Teddy the Afghan Hound at 18 months old
The Afghan Hound is considered an aristocratic sighthound. Tall and slender with a long, narrow, refined head, silky topknot and powerful jaws, the back part of the head and skull are quite prominent. The muzzle is slightly convex and the nose is black. The Afghan has little or no stop, which is the transition area from backskull to muzzle. The teeth should meet in a level or scissors bite. The dark eyes are almond shaped. The ears lie flat to the head. The neck is long and strong. The height at the withers should be almost level and the abdomen well tucked up. The hipbones are quite prominent. The front legs are strong and straight and the feet are large and covered with long hair. The tail has a curl or ring at the tip, but is not carried over the back. The long, rich, silky coat is most often the color of sand with a darker face and ear fringes, though all colors are permitted. White markings, however, are discouraged.

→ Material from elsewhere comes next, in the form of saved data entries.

Neural-network predictions (not first-principles results).

crystal; space group; system; theory; remark; result
tetragonal Cd3Ti4(001) slab; I4/mmm, No. 139; -; ML-r2SCAN; -; surface energy γ 0.98 J/m²
tetragonal PdHfNb2(001) slab; P4/mmm, No. 123; -; an ML model of the study of adsorption in HSE06+D4 (starting from r2SCAN's structures); -; H* adsorption energy ΔE_ads (hybrid DFT, HSE06+D4) -0.96 eV
GaAs0.5625Sb0.4375/Al0.125Ga0.875As on In0.5625Al0.4375P(001); -; -; ML-HSE06+SOC; this method failed a lab check; conduction band lineup (second layer measured from the first layer) -0.11 eV
ML MoSSe (S side down) on a Sb(0001) electrode; -; -; ML-r2SCAN+rVV10 with HSE06 band edges; this method failed a lab check; barrier height ΦBn 0.13 eV
rhombohedral Pt4Lu3(01-12) slab; R-3, No. 148; -; ML-RPBE; -; DFT (RPBE) adsorption energy for H* -0.36 eV
tetragonal VSe2O6; P42/mnm, No. 136; -; ML-r2SCAN; -; predicted bandgap 0.99 eV
amorphous Hf77Al18Sc5 oxynitride with 6% N; -; -; ML-r2SCAN with HSE06's shift; "a learned potential made the glass; this method failed a lab check"; predicted Tauc band gap 4.70 eV
hexagonal Sn4Co3Al3Mg4(10-10) slab; P63mc, No. 186; -; ML-r2SCAN; -; electron work function 3.92 eV
rhombohedral alumina; R-3c, No. 167; C replacing O (C_O); ML-HSE06; further charges may be stable; trap level Et − Ev (+/0) 3.04 eV
MoMgF5; C2/c; Mo and Mg on each other's sites, charge: 0; ML-r2SCAN; -; formation energy of a close antisite pair 1.24 eV
I-42d CuGaS2(110) on F-43m NiMnSb(110); -; -; ML-r2SCAN+rVV10; this method failed a lab check; work of interfacial separation 1.28 J/m²
Ir(001) on Al-ended AlB2(10−14) (aluminium diboride structure); -; -; ML-r2SCAN+rVV10; this method failed a lab check; work of separation (WoS) 4.77 J/m²
rhombohedral trifluoride-type AlF3(01−12)–Zn(0001) interface; -; -; ML-r2SCAN+rVV10 with HSE06 band edges; -; barrier height ΦBn 1.48 eV
tetragonal Fe4Ga3V12AlC8; I4/m, No. 87; -; ML-PBEsol; -; B0 224 GPa
orthorhombic Cu3Zn10Sr2O15; Pbam, No. 55; -; ML-HSE06; -; predicted bandgap 2.79 eV
amorphous In28.3Mg9.7W2.4O59.5; -; -; ML-r2SCAN; a learned potential made the glass; low-frequency dielectric constant 15.9
KPu2Br6; P-31m; -; ML-r2SCAN+rVV10; -; predicted bandgap 0.00 eV
amorphous Al65Hf23Ti12 oxide; -; -; ML-r2SCAN with HSE06's shift; "a learned potential made the glass; this method failed a lab check"; predicted Tauc band gap 4.36 eV
film of Pd2B on diamond(111); -; -; ML-r2SCAN; -; specific interface energy γi 3.59 J/m²
monoclinic IrRhCa2O6(010) slab; P21/c, No. 14; -; ML-r2SCAN; -; surface energy γ 1.52 J/m²
triclinic Zn5Be6Mg9Cs5P15; P-1, No. 2; T = 300 K; ML-r2SCAN+rVV10; -; isotopically pure κph 1.87 W/(m K)
tetragonal CuPd12Sc3; P4/mmm, No. 123; -; ML-r2SCAN; -; B0 161 GPa
orthorhombic Zr2HoNdO7; Imma, No. 74; T = 300 K; ML-r2SCAN; -; isotopically pure κph 1.54 W/(m K)
cubic CrRb3O4F; P-43m, No. 215; -; ML-r2SCAN; without LO-TO splitting; top zone-centre optical mode 903 1/cm
orthorhombic In2BaF8(123) slab; I222, No. 23; -; ML-r2SCAN; -; E_vac − E_VBM 8.86 eV
BaSr3Ca4; Pmn21; (010) surface; ML-r2SCAN; -; surface energy γ 0.38 J/m²
Ga2CuSr; I4/mmm; (101) surface; ML-r2SCAN; -; electron work function 3.44 eV
Sb2Te(0001) on a Sr3SnO(110) substrate; -; -; ML-r2SCAN+rVV10; this method failed a lab check; work of interfacial separation 0.96 J/m²
Tl2OsBr4F2; C2/m; -; ML-r2SCAN+rVV10 and HSE06; -; ε∞ 4.46
amorphous Al17.8Ge13.5Ta4.3O64.4; -; -; ML-r2SCAN+rVV10; a learned potential made the glass; ΔEf -2.57 eV per atom
trigonal BiSiTe3; P-31m, No. 162; -; ML-r2SCAN and r2SCAN+rVV10; -; static dielectric constant 25.1
cubic Rh7Mg4As6(111) slab; Im-3m, No. 229; -; ML-RPBE; -; *CH3 adsorption energy ΔE from RPBE 0.85 eV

Formula	Symmetry	Case	Functional	Remark	Result
orthorhombic As4Ba5	#64	-	ML-r2SCAN+rVV10	-	mean electron mass 1.5 m_e
orthorhombic CuGaSe3Zn	#20	-	ML-HSE06 hybrid DFT	-	estimated band gap 1.6 eV
trigonal RbLa(SO4)2·H2O	#154	-	ML-r2SCAN meta-GGA	-	hole mass 15 m_e
SrHfO3/LaY0.25Sc0.75O3 heterostructure on AgNbO3(001)	-	-	an ML model of a dielectric-dependent hybrid + SOC	this method failed a lab check	electron barrier from the first layer into the second 0.6 eV
fergusonite O4TaTb	-	nitrogen at the oxygen position (N_O), Δμ at the growth limit of lowest defect ΔHf	ML-r2SCAN with HSE06 band edges	further charges may be stable	formation energy with Fermi level in mid gap 1.4 eV
Ca2CrPt9	P4/mmm	-	ML-r2SCAN meta-GGA	-	shear modulus 72 GPa
trigonal Cl6HgPd	#163	-	ML-r2SCAN+rVV10	-	mean electron mass 5 m_e
Pd(100)/1L GeSe contact	-	-	ML-r2SCAN+rVV10	-	unrelaxed work of separation 2.9 J/m²
amorphous Ga12Ge10Si6Se72	-	-	ML-r2SCAN+D3	a learned potential made the glass	formation energy -0.3 eV/atom
tetragonal AgMgSc2Sr	#119	-	ML-r2SCAN meta-GGA	-	bulk modulus 40 GPa
Ge0.96875Si0.03125/Sn0.09375Si0.90625 heterostructure on Si0.96875Sn0.03125(001)	-	-	ML-HSE06 + SOC	this method failed a lab check	hole barrier from the first layer into the second 0.6 eV
orthorhombic Au3Li2Pt (131) surface	#63	-	ML-DFT (PBEsol)	-	surface energy 1.1 J/m2
monoclinic HfO3Tl2	#4	-	ML-r2SCAN meta-GGA	-	mean electron mass 0.6 m_e
tetragonal CuO4ScSr2	#123	for T = 300 K	ML-r2SCAN meta-GGA	-	isotopically pure lattice thermal conductivity 5 W/(m K)
trigonal CEr2I2	#164	-	ML-r2SCAN meta-GGA	-	shear modulus 19 GPa
non-crystalline Zn0.65Si0.21Sn0.14O1.35	-	-	ML-r2SCAN+rVV10	a learned potential made the glass	density 5.0 g/cm³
R32 Ni₃Se₂(101̄1)/R3̄m KLaTe₂(0001) stack; ML-r2SCAN+rVV10 with HSE06 band edges (remark: this method failed a lab check); electron Schottky barrier 2.12 eV
I4/mmm TiGa₃(001)/P6₃mc AlN(112̄0) stack; ML-r2SCAN+rVV10 with HSE06 band edges (remark: this method failed a lab check); electron Schottky barrier 2.60 eV
Pm3̄m LaB₆(111)/Fd3̄m C(100) stack; ML-r2SCAN+rVV10 with HSE06 band edges (remark: this method failed a lab check); electron Schottky barrier 4.47 eV
R3̄m PtCoO₂(0001)/Pna2₁ ZnCl₂(010) stack; ML-r2SCAN+rVV10 with HSE06 band edges (remark: this method failed a lab check); electron Schottky barrier 1.97 eV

Courageous, dignified, spirited, very sweet, loyal, affectionate and sensitive, with a low dominance level, the Afghan can be somewhat aloof, but socialize well. They must be trained kindly yet in a calm and firm manner. The Afghan has been described as "a king of dogs"—noble, majestic and elegant. They tend to be suspicious of those they do not know, but not hostile. Although tough, they will pine if they are deprived of proper gentle leadership. They will do best with older, considerate children who understand how to be a gentle pack leader. Amenable to training and discipline, they can be disobedient if an owner does not give the dog clear guidelines and consistency with what is expected of their dog. This breed can be difficult to housebreak. It can also be timid and high-strung if it does not receive enough mental and physical exercise.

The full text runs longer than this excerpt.